Geir Lundestad writes in a book to be released on Thursday that the committee had expected the prize to deliver a boost to Obama. Instead the award was met with fierce criticism in the U.S., where many argued Obama had not been president long enough to have an impact worthy of the Nobel.
“Even many of Obama’s supporters believed that the prize was a mistake,” Lundestad wrote in excerpts of the book read by The Associated Press. “In that sense the committee didn’t achieve what it had hoped for.”
Lundestad, who stepped down last year after 25 years as the non-voting secretary of the secretive committee, noted that Obama was startled by the award and that his staff even investigated whether other winners had skipped the prize ceremony in Oslo…

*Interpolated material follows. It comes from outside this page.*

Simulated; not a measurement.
{"material": "R3m BaTiO₃(11-20) on F-43m BAs(110)", "family": "junctions of semiconductors and insulators", "design": {"substrate": "BAs", "film": "BaTiO3 R3m", "fit": 1}, "method": "One abrupt interface between two stoichiometric slabs in vacuum, at 0 K, with the film strained to the substrate. Indices are on the axes of each space group's standard setting. Each crystal was relaxed beforehand in r²SCAN+rVV10 in VASP. The learned potential PET-MAD ranked its faces and endings, and with D3 chose the arrangement, and but for magnetic metals and some other magnets set the film's thinning and inner displacements and each slab's far face, which DFT holds as they are. r²SCAN+rVV10 in our DFT code (PAW, 480 eV, dipole correction) relaxed up to 6 Å on each side of the interface, and the same atoms of each slab alone, for up to three pairs of endings. The values are those of the pair with the highest work of separation less the cost of its two cuts, which is the potential's less what the bare slabs gain in DFT. Band edges are those of the unstrained bulk crystals in HSE06, plus any spin–orbit shift from r²SCAN in VASP, lined up by the atoms' potentials in each slab's middle, and followed to the interface along any field there.", "check_against_measurements": {"summary": "The valence offsets were compared with published measurements on 103 pairs, whatever face was measured, and the conduction offsets on 40, many of them derived from measured gaps. They were 0.91 and 0.93 eV off (root mean square). Half of the valence offsets were within 0.38 eV, but 19 missed by over 1 eV, and the worst by 3.9 eV. Sorted afterwards, those with a face that is said to be made neutral by a partly filled plane, or with a warning of a field, did no better than predicting no change, and those with a gap of over 6 eV were about 1.2 eV off. The work and the dipole are unchecked. About a fifth of the library was added after this comparison: most of its magnets, ordered alloys and semimetals, every crystal of over 24 atoms, and those with Pr, Nd or a noble gas.", "properties": {"valence offset": {"bar": "missed, with a mean error in a change of 0.92 eV, against a bar of 0.35 and 1.76 for predicting no change", "least_change_taken_as_resolved": "0.95 eV"}, "conduction offset": {"bar": "missed, with a mean error in a change of 0.70 eV, against a bar of 0.35 and 1.42 for predicting no change", "least_change_taken_as_resolved": "0.95 eV"}}}, "known_limit": "Our DFT code often warns that a k-mesh, which is shifted off Γ, lacks the crystal's symmetry. For 107 bulk crystals with that warning, the HSE06 gaps were within 0.1 eV of VASP's. Its effect on the slabs is untested.", "warnings": ["Nothing tests how far the two crystals would react in time, or whether this interface could be grown. Other faces, endings or oxygen contents can give very different values."], "caution": "Some of these results are doubtful; see the notes after them.", "substrate": {"formula": "BAs", "space_group": "F-43m", "lattice_lengths_A": [4.78, 4.78, 4.78], "face": "(110)", "cells_in_the_ending": 1, "outer_planes_before_relaxing": "BAs, BAs at 1.7 Å", "on_the_relaxed_bare_face": "each element's outermost atom lies at a depth of 0.0 Å for As and 0.5 Å for B", "hse06_gap_eV": 1.75, "r2scan_rvv10_gap_without_spin_orbit_coupling_eV": 1.34, "spin_orbit_coupling_included": true, "bare_ionisation_energy_eV": 5.45, "bare_electron_affinity_eV": 3.69}, "film": {"formula": "BaTiO3", "space_group": "R3m", "lattice_lengths_A": [5.654, 5.654, 6.944], "face": "(11-20)", "cells_in_the_ending": 1, "outer_planes_before_relaxing": "O, BaTiO at 1.4 Å, O₂ at 2.8 Å (the cut goes through a plane of O₂, and leaves it partly filled, with O)", "on_the_relaxed_bare_face": "each element's outermost atom lies at a depth of 0.0 Å for O, 1.0 Å for Ba and 1.2 Å for Ti", "note": "The lattice lengths are the unstrained crystal's, and the bare levels the strained film's.", "hse06_gap_eV": 3.67, "r2scan_rvv10_gap_without_spin_orbit_coupling_eV": 2.6, "spin_orbit_coupling_included": true, "bare_ionisation_energy_eV": 7.18, "bare_electron_affinity_eV": 3.51}, "fit": "2 cells of BaTiO₃(11-20) on 3 of BAs(110), with [1-102] along [1-1-2], in 48.5 Å² and 154 atoms; the film is strained by +3.6% and +3.3% in the plane and −1.1% along its normal", "values": {"valence_offset_eV": -3.57, "conduction_offset_eV": -1.66, "work_of_separation_J_per_m2": 1.51, "shortest_distance_across_A": 1.42, "interface_dipole_eV": -1.84, "alignment": "staggered (type II), with the lower conduction edge in BaTiO₃ and the higher valence edge in BAs"}, "standard_errors": {"valence_offset_eV": 0.2, "conduction_offset_eV": 0.2, "interface_dipole_eV": 0.2}, "definitions": {"valence_offset_eV": "The film's valence edge less the substrate's.", "conduction_offset_eV": "The film's conduction edge less the substrate's.", "work_of_separation_J_per_m2": "The energy to part the interface into two relaxed slabs, with the film still strained.", "shortest_distance_across_A": "The shortest distance between an atom of the substrate and one of the film.", "interface_dipole_eV": "How far joining raises the film's levels against the substrate's, from where a common vacuum level puts them.", "standard_errors": "Rough allowances for tied endings, a field in a slab, charge in r²SCAN's bands or a semimetal's gap on the k-mesh. They aren't statistical, and leave out the method's own error."}, "search": ["the learned potential PET-MAD, with D3's dispersion, relaxed 32 placings, and has a work of separation of 1.64 J/m² for this one", "BAs ends, before relaxing and in one cell of its face, in BAs, BAs at 1.7 Å", "BaTiO₃ ends, before relaxing and in one cell of its face, in O, BaTiO at 1.4 Å, O₂ at 2.8 Å (the cut goes through a plane of O₂, and leaves it partly filled, with O)"], "other_endings": [], "bonding": "shortest distance across 1.42 Å (O–B, the film's atom first); contacts within 1.17 times their covalent radii and 0.7 Å of both atoms' shortest: O–B 4.1 per nm² at 1.42–1.45 Å, Ti–As 2.1 per nm² at 3.11 Å, Ba–As 4.1 per nm² at 3.16–3.25 Å, Ba–B 2.1 per nm² at 3.17 Å", "structure": {"cell_A": [[3.38, 4.78, 0.0], [-6.761, 4.78, 0.0], [0.0, 0.0, 56.0]], "symbols": "B As B As B As B As B As B As B As B As B As B As B As B As B As B As B As B As B As B As B As B As B As B As B As B As B As B As B As B As B As B As B As B As B As B As B As B As B As B As B As B As B As B As O Ba Ti O O O Ba Ti O O O Ba Ti O O O Ba Ti O O O Ba Ti O O O Ba Ti O O O Ba Ti O O O Ba Ti O O O Ba Ti O O O Ba Ti O O O Ba Ti O O O Ba Ti O O O Ba Ti O O O Ba Ti O O", "substrate_atoms": 84, "positions_from_the_learned_potential_A": [[-1.69, 6.9, 7.19], [-3.38, 5.9, 6.67], [-3.38, 9.56, 8.49], [-5.07, 3.61, 8.51], [-1.69, 7.16, 10.21], [-3.38, 5.97, 10.19], [-3.38, 4.78, 11.89], [-1.69, 8.37, 11.89], [-1.69, 7.17, 13.58], [-3.38, 5.98, 13.58], [-3.38, 4.78, 15.27], [-5.07, 3.59, 15.27], [-1.69, 7.17, 16.96], [-3.38, 5.98, 16.96], [-3.38, 9.56, 18.65], [-5.07, 3.59, 18.65], [-1.69, 7.17, 20.34], [-3.38, 5.98, 20.34], [-3.38, 4.78, 22.03], [-5.07, 3.59, 22.03], [-1.69, 7.17, 23.72], [-3.38, 5.98, 23.72], [-3.38, 4.76, 25.4], [-1.7, 8.35, 25.4], [-1.71, 7.12, 27.07], [-3.39, 5.92, 27.07], [-3.51, 4.82, 28.86], [-1.77, 8.24, 28.79], [-5.07, 6.9, 7.19], [-0.0, 1.12, 6.67], [-0.0, 4.78, 8.49], [1.69, 3.61, 8.51], [-5.07, 7.16, 10.21], [0.0, 1.19, 10.19], [0.0, 0.0, 11.89], [1.69, 3.59, 11.89], [1.69, 2.39, 13.58], [0.0, 1.2, 13.58], [0.0, 0.0, 15.27], [1.69, 3.59, 15.27], [-5.07, 7.17, 16.96], [0.0, 1.2, 16.96], [-0.0, 4.78, 18.65], [1.69, 3.59, 18.65], [1.69, 2.39, 20.34], [0.0, 1.2, 20.34], [0.0, 0.0, 22.03], [1.69, 3.59, 22.03], [-5.07, 7.17, 23.72], [-0.0, 1.2, 23.72], [3.37, 4.77, 25.38], [1.69, 3.58, 25.37], [-5.04, 7.11, 26.99], [-0.02, 1.25, 27.06], [-3.41, 9.25, 28.31], [1.68, 3.51, 28.62], [-1.69, 2.12, 7.19], [-0.0, 5.9, 6.67], [-3.38, 4.78, 8.49], [-1.69, 3.61, 8.51], [-1.69, 2.38, 10.21], [0.0, 5.97, 10.19], [0.0, 4.78, 11.89], [-1.69, 3.59, 11.89], [-1.69, 2.39, 13.58], [0.0, 5.98, 13.58], [0.0, 4.78, 15.27], [-1.69, 3.59, 15.27], [-1.69, 2.39, 16.96], [0.0, 5.98, 16.96], [-3.38, 4.78, 18.65], [-1.69, 3.59, 18.65], [-1.69, 2.39, 20.34], [0.0, 5.98, 20.34], [0.0, 4.78, 22.03], [-1.69, 3.59, 22.03], [-1.69, 2.39, 23.72], [-0.0, 5.98, 23.72], [0.01, 4.8, 25.43], [-1.68, 3.6, 25.43], [-1.7, 2.47, 27.18], [0.02, 6.02, 27.13], [0.07, 4.82, 28.84], [-1.66, 3.62, 28.94], [-1.08, 2.99, 49.33], [-3.66, 3.05, 48.31], [-0.48, 4.06, 48.11], [-1.79, 5.44, 48.16], [-1.03, 3.07, 46.69], [0.75, 5.53, 46.91], [-1.99, 5.42, 45.38], [-2.11, 1.8, 45.45], [-3.53, 2.96, 45.45], [0.67, 5.45, 44.04], [-1.02, 3.06, 44.0], [-3.69, 3.01, 42.62], [-0.41, 4.19, 42.62], [-1.83, 5.36, 42.62], [-1.02, 3.06, 41.24], [0.67, 5.45, 41.21], [-2.0, 5.4, 39.82], [-2.1, 1.8, 39.82], [-3.52, 2.96, 39.83], [0.67, 5.45, 38.45], [-1.02, 3.06, 38.41], [-3.69, 3.01, 37.03], [-0.41, 4.19, 37.03], [-1.83, 5.36, 37.03], [-1.02, 3.05, 35.6], [0.69, 5.45, 35.57], [-1.99, 5.45, 34.32], [-2.03, 1.86, 34.26], [-3.47, 2.96, 34.21], [0.72, 5.4, 32.83], [-1.03, 2.97, 32.68], [-3.59, 3.05, 31.49], [-0.34, 4.44, 31.6], [-1.8, 5.46, 31.71], [0.4, 5.41, 30.11], [-4.46, 5.38, 49.33], [-0.28, 0.66, 48.31], [-3.86, 6.45, 48.11], [1.59, 3.05, 48.16], [-4.41, 5.46, 46.69], [-2.63, 7.92, 46.91], [1.39, 3.03, 45.38], [-5.49, 4.19, 45.45], [-0.15, 0.57, 45.45], [-2.71, 7.84, 44.04], [-4.4, 5.45, 44.0], [-0.31, 0.62, 42.62], [-3.79, 6.58, 42.62], [1.55, 2.96, 42.62], [-4.4, 5.45, 41.24], [-2.71, 7.84, 41.21], [1.38, 3.01, 39.82], [-5.48, 4.19, 39.82], [-0.14, 0.57, 39.83], [-2.71, 7.84, 38.45], [-4.4, 5.45, 38.41], [-0.31, 0.62, 37.03], [-3.79, 6.58, 37.03], [1.55, 2.96, 37.03], [-4.4, 5.45, 35.63], [-2.71, 7.85, 35.54], [1.4, 3.04, 34.23], [-5.49, 4.25, 34.19], [-0.14, 0.61, 34.18], [-2.68, 7.9, 32.74], [-4.4, 5.41, 32.82], [-0.3, 0.77, 31.21], [-3.71, 6.6, 31.56], [1.62, 2.92, 31.52], [-3.82, 5.58, 30.02]], "relaxed_positions_A": [[-1.69, 6.9, 7.19], [-3.38, 5.9, 6.67], [-3.38, 9.56, 8.49], [-5.07, 3.61, 8.51], [-1.69, 7.16, 10.21], [-3.38, 5.97, 10.19], [-3.38, 4.78, 11.89], [-1.69, 8.37, 11.89], [-1.69, 7.17, 13.58], [-3.38, 5.98, 13.58], [-3.38, 4.78, 15.27], [-5.07, 3.59, 15.27], [-1.69, 7.17, 16.96], [-3.38, 5.98, 16.96], [-3.38, 9.56, 18.65], [-5.07, 3.59, 18.65], [-1.69, 7.17, 20.34], [-3.38, 5.98, 20.34], [-3.38, 4.78, 22.03], [-5.07, 3.59, 22.03], [-1.69, 7.17, 23.72], [-3.38, 5.98, 23.72], [-3.38, 4.76, 25.4], [-1.7, 8.35, 25.4], [-1.71, 7.12, 27.06], [-3.39, 5.93, 27.09], [-3.51, 4.83, 28.89], [-1.78, 8.26, 28.8], [-5.07, 6.9, 7.19], [-0.0, 1.12, 6.67], [-0.0, 4.78, 8.49], [1.69, 3.61, 8.51], [-5.07, 7.16, 10.21], [0.0, 1.19, 10.19], [0.0, 0.0, 11.89], [1.69, 3.59, 11.89], [1.69, 2.39, 13.58], [0.0, 1.2, 13.58], [0.0, 0.0, 15.27], [1.69, 3.59, 15.27], [-5.07, 7.17, 16.96], [0.0, 1.2, 16.96], [0.0, 4.78, 18.65], [1.69, 3.59, 18.65], [1.69, 2.39, 20.34], [0.0, 1.2, 20.34], [0.0, 0.0, 22.03], [1.69, 3.59, 22.03], [-5.07, 7.17, 23.72], [0.0, 1.2, 23.72], [3.37, 4.76, 25.38], [1.68, 3.59, 25.37], [-5.04, 7.12, 26.99], [-0.02, 1.26, 27.07], [-3.42, 9.26, 28.29], [1.67, 3.49, 28.68], [-1.69, 2.12, 7.19], [-0.0, 5.9, 6.67], [-3.38, 4.78, 8.49], [-1.69, 3.61, 8.51], [-1.69, 2.38, 10.21], [0.0, 5.97, 10.19], [0.0, 4.78, 11.89], [-1.69, 3.59, 11.89], [-1.69, 2.39, 13.58], [0.0, 5.98, 13.58], [0.0, 4.78, 15.27], [-1.69, 3.59, 15.27], [-1.69, 2.39, 16.96], [0.0, 5.98, 16.96], [-3.38, 4.78, 18.65], [-1.69, 3.59, 18.65], [-1.69, 2.39, 20.34], [0.0, 5.98, 20.34], [0.0, 4.78, 22.03], [-1.69, 3.59, 22.03], [-1.69, 2.39, 23.72], [0.0, 5.98, 23.72], [0.01, 4.8, 25.43], [-1.68, 3.6, 25.42], [-1.7, 2.47, 27.17], [0.02, 6.01, 27.14], [0.1, 4.82, 28.84], [-1.65, 3.64, 28.93], [-1.04, 3.01, 49.35], [-3.62, 3.07, 48.32], [-0.44, 4.08, 48.12], [-1.75, 5.46, 48.17], [-0.99, 3.09, 46.7], [0.78, 5.55, 46.92], [-1.96, 5.44, 45.39], [-2.08, 1.82, 45.46], [-3.49, 2.98, 45.46], [0.71, 5.47, 44.05], [-0.99, 3.08, 44.01], [-3.65, 3.03, 42.63], [-0.38, 4.21, 42.63], [-1.79, 5.38, 42.63], [-0.98, 3.08, 41.25], [0.7, 5.47, 41.22], [-1.96, 5.42, 39.84], [-2.07, 1.82, 39.84], [-3.48, 2.99, 39.84], [0.71, 5.47, 38.46], [-0.99, 3.08, 38.42], [-3.65, 3.03, 37.04], [-0.38, 4.21, 37.04], [-1.79, 5.38, 37.04], [-1.0, 3.04, 35.63], [0.7, 5.44, 35.61], [-1.96, 5.45, 34.34], [-2.0, 1.87, 34.29], [-3.46, 2.96, 34.25], [0.72, 5.4, 32.85], [-1.01, 2.97, 32.72], [-3.56, 3.03, 31.49], [-0.33, 4.44, 31.63], [-1.8, 5.45, 31.74], [0.4, 5.4, 30.13], [-4.42, 5.4, 49.35], [-0.24, 0.68, 48.32], [-3.82, 6.47, 48.12], [1.63, 3.07, 48.17], [-4.37, 5.48, 46.7], [-2.6, 7.94, 46.92], [1.42, 3.05, 45.39], [-5.46, 4.21, 45.46], [-0.11, 0.59, 45.46], [-2.67, 7.86, 44.05], [-4.37, 5.47, 44.01], [-0.27, 0.64, 42.63], [-3.76, 6.6, 42.63], [1.59, 2.99, 42.63], [-4.36, 5.47, 41.25], [-2.68, 7.86, 41.22], [1.42, 3.03, 39.84], [-5.45, 4.21, 39.84], [-0.1, 0.6, 39.84], [-2.67, 7.86, 38.46], [-4.37, 5.47, 38.42], [-0.27, 0.64, 37.04], [-3.76, 6.6, 37.04], [1.59, 2.99, 37.04], [-4.37, 5.46, 35.67], [-2.68, 7.85, 35.59], [1.42, 3.04, 34.25], [-5.46, 4.24, 34.21], [-0.12, 0.6, 34.21], [-2.65, 7.87, 32.8], [-4.38, 5.37, 32.87], [-0.3, 0.74, 31.27], [-3.68, 6.56, 31.61], [1.66, 2.91, 31.6], [-3.82, 5.59, 30.04]], "largest_force_eV_per_A": 0.018}, "notes_on_the_results": {"warnings": ["The slab of BaTiO₃ carries a field, by which its levels are put 0.19 eV lower at the interface than in its middle. The values are less sure for that.", "In the slab of BaTiO₃, the elements' potentials have shifted from the bulk's by amounts that differ by 0.47 eV, and their mean places its edges.", "BaTiO₃'s bare levels, and so the dipole, are those of its partly filled plane, and may be far from a real surface's. So may the line-up, where the crystals hardly bond.", "In r²SCAN's narrower gaps the two crystals' bands overlap, so charge that passes between them may make the offsets too small.", "The joined cell has rearranged, moving an atom of O in BaTiO₃ by 2.7 Å, and another search could end elsewhere.", "Alone, the slab of BaTiO₃ has rearranged, moving an atom of O by 2.7 Å, much as in the joined cell. Its bare levels are that slab's, and the work is measured against it."]}, "run_times": ["structure search with the learned potential PET-MAD and D3 (154 atoms): 381 s on 16 vCPUs (AMD EPYC).", "r²SCAN+rVV10 potentials and edges of a bulk crystal in our DFT code, 2 runs (2 to 5 atoms): 4 to 8 s each on 16 vCPUs (AMD EPYC, Intel Xeon).", "HSE06 band edges of a bulk crystal in our DFT code, 2 runs (2 to 5 atoms): 6 to 8 s each on 16 vCPUs (AMD EPYC, Intel Xeon).", "r²SCAN+rVV10 relaxation of a slab in our DFT code, 3 runs (70 to 154 atoms): 54 to 312 s each on 16 vCPUs (AMD EPYC).", "r²SCAN+rVV10 single point of a slab in our DFT code, 3 runs (70 to 154 atoms): 46 to 380 s each on 16 vCPUs (AMD EPYC, Intel Xeon)."]}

Speaking to AP on Wednesday, Lundestad said he didn’t disagree with the decision to award the president but the committee “thought it would strengthen Obama and it didn’t have this effect.”
I’m surprised he’s surprised that the reaction in the U.S. at the time was so dismal. For Democrats, the Nobel was a bit of unwelcome extra pressure from international elites for Hopenchange to meet impossibly high peacemaking expectations. For Republicans, it was proof that global Obamamania had nothing to do with actual accomplishments as well as an obvious bid to seduce Obama into conforming with the European left’s views of what “responsible American leadership” might look like. Which, by the way, worked pretty well, didn’t it? There are lots of items on O’s presidential resume that one would think a Nobel committee member would see as “strong.” Making a horrible deal with fanatics in the name of diplomacy that’s destined to lead to more war long-term is strong Nobel material. (Just ask John Kerry.) So is withdrawing American troops from Iraq, even if it meant creating a power vacuum for barbarians to fill. Ditto for refusing to use U.S. military might to enforce “red lines” against WMDs, whether or not that emboldened bad actors like Assad to challenge international norms of war. And of course O has been very strong in eschewing American military occupations, leaving newly liberated states to sink into anarchy.
Apart from droning the occasional terrorist, he’s exactly the sort of guy the Nobel committee hoped he’d be. For cripes sake, he just set a terrorist state that fantasizes about wiping Israel off the map on a 15-year path to nuclear weapons. I’m surprised they haven’t given him a second Nobel yet.